Kindergarten is a year of discovery and belonging. In this first year, children build the foundation for learning and develop relationships that will guide them through their elementary years. During interactions within their self-contained Kindergarten Center and intentional pairings with older student leaders and buddies, our kindergarten students see their place in the broader school community and the possibilities ahead.

List of 6 items.

  • Reading

    Kindergartners are introduced to reading through Fundations® to develop phonological awareness, sound mastery, fluency, and sight-word instruction. This work is reinforced through the students’ participation in small guided reading groups, which give the children opportunity to practice reading strategies. There are also many whole-class shared reading and writing projects, out-loud readings, and literacy centers that help present the concepts of print to new readers. The time spent in kindergarten on these essential tools develops comprehension skills and a love of books and reading.
  • Writing

    Beginning writing projects help kindergarten students build a sense of self, and class-wide modeling of proper mechanics help develop hand-eye coordination and comprehension skills. The Fundations® program is used to introduce and master lower and uppercase letter formation. Kindergartners also practice consonant-vowel-consonant patterns through skill work.
  • Mathematics

    Hands-on math materials and math games are staples in the kindergarten curriculum for concept formation and review. Kindergartners investigate patterns in the number system and learn to recognize numbers 1-20, as well as one-to-one correspondence. Students explore adding and subtracting; sorting; categorizing and comparing; creating and recognizing patterns; measuring with non-standard units; comparing measurement and quantity; and reading and creating charts and graphs.
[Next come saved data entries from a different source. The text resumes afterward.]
O 7.966 5.435 15.537
H 6.715 8.245 15.46
O 3.613 0.979 15.648
O 3.48 8.946 15.563
O 8.595 10.531 15.632
N 6.221 0.297 15.722
O 4.558 5.653 15.706
N 9.518 7.753 15.673
N 5.408 3.072 15.777
N 0.727 9.431 15.83
N 1.633 6.796 15.869
Si 7.884 0.542 16.129
Si 5.041 1.434 16.317
H 0.719 3.293 16.299
Si 2.125 8.441 16.302
Si 8.998 6.304 16.434
Si 5.027 4.476 16.745
O 10.366 5.429 16.723
Si -0.633 8.772 16.706
Si 0.616 6.254 17.187
O 7.925 0.86 17.697
O 6.137 5.156 17.725
O 0.032 7.682 17.73
O 3.921 3.922 17.836
O 8.23 6.76 17.753
O 2.588 8.429 17.828
O 4.896 1.499 17.934
O 9.752 9.664 17.859
Si 6.88 6.348 18.524
O 1.171 5.661 18.616
O 5.956 7.674 18.671
O 0.283 0.643 18.817
Si 3.987 2.584 18.762
O 2.5 1.996 18.96
Si 7.621 0.404 19.223
Si 10.006 10.473 19.226
O 6.042 10.343 19.274
Si 2.471 8.861 19.364
O 2.077 10.428 19.386
Si 1.717 0.743 19.569
Si 5.543 8.845 19.716
O 9 -0.197 19.772
O 7.436 5.831 19.944
Si 0.688 6.383 20.029
O 3.956 8.789 19.986
O 7.396 1.759 20.074
O 10.145 6.224 20.118
O 1.435 7.846 20.102
O 4.603 2.804 20.229
O -0.396 9.82 20.575
Si 8.81 5.519 20.745
O 8.929 3.888 20.823
O 6.237 8.462 21.116
O 1.409 0.875 21.168
Si 7.912 2.71 21.297
O 1.194 5.657 21.393
Si 5.13 2.619 21.741
Si 0.204 10.687 21.835
O 6.55 3.393 21.871
O 5.456 1.077 22.148
O 7.621 10.41 22.14
O 8.582 6.1 22.227
O 8.633 1.83 22.455
Si 6.617 9.203 22.485
O 10.53 0.071 22.785
O 4.001 3.119 22.767
O 1.258 9.912 22.794
Si 8.966 0.334 22.986
Si 1.299 5.783 22.997
O 5.329 9.814 23.24
O 2.354 6.922 23.444
O 7.337 8.145 23.425
Si 5.288 0.239 23.525
O 1.839 4.372 23.544
Si 7.733 6.595 23.488
O 6.399 5.693 23.671
O -0.091 6.128 23.737
O 3.724 0.225 23.848
Si 3.19 3.664 24.044
Si 2.04 10.361 24.15
O 8.608 0.017 24.551
O 4.596 7.32 24.693
O 6.133 0.873 24.776
O 4.198 4.686 24.79
Si 5.3 5.863 24.833
O 8.638 6.538 24.806
Si 2.998 7.527 24.789
O 2.58 9.063 24.922
O 1.515 0.135 25.123
O 2.652 2.536 25.072
Si 10.128 6.053 25.096
O -0.051 2.16 25.21
O 8.273 2.368 25.343
Si 7.597 0.868 25.507
O 9.982 4.47 25.461
Si 1.427 1.654 25.682
Si 9.736 2.912 25.821
O 2.53 6.709 26.12
O -0.288 7.147 26.121
O 6.135 5.867 26.211
H 0.793 4.687 26.618

A periodic cell (C83H4N13O61Si122, charge -1), relaxed in r2SCAN:
283
Lattice="11.0972 0 0 -0.4268 11.089 0 -0.4669 -0.38 26.8402" pbc="T T T"
C 7.983 0.701 0.541
C 2.023 2.058 0.718
C 3.281 7.289 0.702
C 0.202 7.947 0.697
C 10.124 2.94 0.802
C 6.335 6.514 0.765
N 5.001 1.374 0.93
C 1.209 5.057 0.869
N 8.37 8.783 0.895
N 5.401 9.563 0.874
N 2.445 10.247 0.947
N 10.539 10.968 0.903
N 7.09 3.606 0.977
N 4.189 4.282 0.979
N 9.244 5.822 1.014
Si 9.724 1.133 1.315
Si 5.022 7.851 1.294
Si 1.989 8.549 1.344
Si 10.041 9.287 1.31
Si 7.1 10.005 1.263
Si 1.573 0.322 1.369
Si 6.677 1.899 1.358
Si 3.754 2.586 1.374
Si 0.759 3.33 1.434
Si 8.771 4.133 1.443
Si 5.837 4.774 1.447
Si 2.939 5.513 1.435
Si 8.043 7.074 1.417
Si 4.134 10.755 1.373
Si -0.164 6.248 1.477
C 9.679 1.13 3.218
C 6.706 1.852 3.248
C 4.989 7.769 3.207
C 1.987 8.493 3.238
C 10.121 9.236 3.22
C 7.125 10.026 3.192
C 1.573 0.375 3.257
C 3.708 2.587 3.267
C 0.741 3.33 3.299
C 8.827 4.084 3.306
C 5.852 4.824 3.31
C 2.878 5.56 3.3
C -0.124 6.283 3.325
C 7.976 7.053 3.288
C 4.137 10.729 3.257
Si 6.272 0.136 3.89
Si 3.282 0.865 3.904
Si 0.295 1.6 3.897
Si 8.403 2.348 3.901
Si 5.423 3.084 3.911
Si 2.449 3.824 3.925
Si 10.543 4.556 3.935
Si 7.553 5.324 3.935
Si 4.579 6.058 3.917
Si 1.587 6.782 3.92
Si 9.686 7.535 3.919
Si 6.695 8.294 3.873
Si 3.706 9.002 3.876
Si 0.717 9.735 3.887
Si 8.833 10.484 3.859
C 6.272 0.131 5.788
C 3.285 0.866 5.795
C 0.295 1.601 5.786
C 8.408 2.344 5.791
C 5.429 3.086 5.796
C 2.443 3.827 5.805
C 10.545 4.562 5.81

Math skills and concepts are also incorporated into literacy projects during the daily kindergarten morning meeting.
  • Social Studies

    An integral part of kindergarten, the social studies curriculum helps build classroom community through student interviews, classroom jobs, and learn how to create a positive environment. The social studies program also introduces students to conflict resolution strategies, which enable them to become independent problem solvers. During the year, students celebrate the uniqueness of their peers and families through identity times and affinity groups. They explore and learn to respect all aspects of personal identity, including physical traits, ability, culture, and family structure.
  • Science

    In the Lower School Science Lab, kindergarten students explore units on the five senses, observing and describing physical properties of objects using all appropriate senses, and on living versus non-living things, during which they identify the needs of living things. Working in the lab encourages the children to ask questions, make observations, and conduct experiments.
  • World Languages

    Kindergartners are also introduced to Spanish-language instruction and learn vocabulary for greetings, expressions of courtesy, numbers, family members, colors, personal interests, calendar, and time. Language acquisition in kindergarten is full of songs, games, and hands-on multidisciplinary activities to reinforce speaking, listening, reading, and writing skills. They also learn about and celebrate traditions of Spanish-speaking countries around the world.

Curriculum in Action

The kindergarten’s year-long Farm Project begins and ends with visits to farms, but in between tackles questions about nature, food science, art, culture, reading, writing, ethics, conservation, and even social justice. From the beginning of their exploration of the subject while picking apples in September, kindergartners learn how farms (and the products produced on those farms) affect their daily lives and the lives of everyone in their class, school, and city. The unit includes several field trips, including a visit to the Metropolitan Museum of Art, where children start in the Ancient Egyptian and Ancient Chinese exhibits and end in the modern wing searching for art that incorporates farming and animals.